## What this task involves
According to the message below on the KVM arm64 patch for PSCI SYSTEM_SUSPEND, which file does the quoted diff modify?

## Supplied passage

• • •

[PATCH v3 13/19] KVM: arm64: Add support KVM_SYSTEM_EVENT_SUSPEND to PSCI SYSTEM_SUSPEND

Sat Feb 26 10:28:21 PST 2022

On Sat, Feb 26, 2022 at 3:29 AM Marc Zyngier <maz at kernel.org> wrote:
>
> On Thu, 24 Feb 2022 20:05:59 +0000,
> Oliver Upton <oupton at google.com> wrote:
> >
> > On Thu, Feb 24, 2022 at 03:40:15PM +0000, Marc Zyngier wrote:
> > > > diff --git a/arch/arm64/kvm/psci.c b/arch/arm64/kvm/psci.c
> > > > index 2bb8d047cde4..a7de84cec2e4 100644
> > > > --- a/arch/arm64/kvm/psci.c
> > > > +++ b/arch/arm64/kvm/psci.c
> > > > @@ -245,6 +245,11 @@ static int kvm_psci_system_suspend(struct kvm_vcpu *vcpu)
> > > >           return 1;
> > > >   }
> > > >
> > > > + if (kvm->arch.system_suspend_exits) {
> > > > +         kvm_vcpu_set_system_event_exit(vcpu, KVM_SYSTEM_EVENT_SUSPEND);
> > > > +         return 0;
> > > > + }
> > > > +
> > >
> > > So there really is a difference in behaviour here. Userspace sees the
> > > WFI behaviour before reset (it implements it), while when not using
> > > the SUSPEND event, reset occurs before anything else.
> > >
> > > They really should behave in a similar way (WFI first, reset next).
> >
> > I mentioned this on the other patch, but I think the conversation should
> > continue here as UAPI context is in this one.

• • •

## Supplied data

At the PBE+D3(BJ) level, MoSeTe [P-3m1] shows a mean atomic volume of 22 Å3/atom.

At the RPBE level, AuNa2KO2 [Pnnm] shows a calculated largest gap near EF of 1.955 eV and a calculated E_gap (HOMO-LUMO) of 1.955 eV.

At the PBEsol level, Ag4Na2S3 [C2/m] shows a formation enthalpy of -0.4 eV/atom.

At the PBE level, ZrHfMg2O6 [R3] shows a formation enthalpy of -3.2 eV/atom.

Calculated properties

r²SCAN+rVV10 run on CsK2Au3Bi2 [P63/mmc] finished: ρ = 7.58 g/cc, E_compound − E_competing phases = 61 meV per atom, E_coh per atom = 2.77 eV/atom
Computed values

* hydroxylated beta-Ga2O3 (010) surface with 5.8 terminal and 5.8 bridging OH groups per square nanometre, reaction O-ZnEt* + H2O → O-Zn(OH)* + C2H6 (co-reactant's ligand exchange; following O-H* + ZnEt2 → O-ZnEt* + C2H6; the grafted Zn is bonded to one O and two OH of the surface), 1.37 nm² supercell: r2SCAN+rVV10 bond distance of the new Zn-O bond in the product state 1.92 angstrom
* hydroxyl-terminated α-Al2O3(0001), 15.3 bridging OH per nm², reaction O-H* + O-ZnEt* → (O)2Zn* + C2H6 (later ligand exchange; following O-H* + ZnEt2 → O-ZnEt* + C2H6; the grafted Zn is bonded to one O and two OH of the surface), 1.37 nm² supercell: r2SCAN+rVV10 bond distance of the new Zn-O bond in the product state 1.81 angstrom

DFT results

crystal  system  theory  isotropic ¹⁴N hyperfine coupling a [MHz]  axial ¹⁴N hyperfine coupling b (A∥ = a + 2b) [MHz]  quadrupole coupling eQVzz/h of ¹⁴N [MHz]  net spin on the atom (in its Voronoi cell) [electrons]
β-Si3N4  platinum dopant on a silicon site, charge -3, spin 1/2, about C1 symmetry, nucleus: N with 3 Si at 1.72 to 1.77 Å, 3.13 Å from the atom with the most spin  DD-PBE0 on HSE06 geometries  7.30  1.58  -2.27  0.038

• • •

## Answer to this exercise
arch/arm64/kvm/psci.c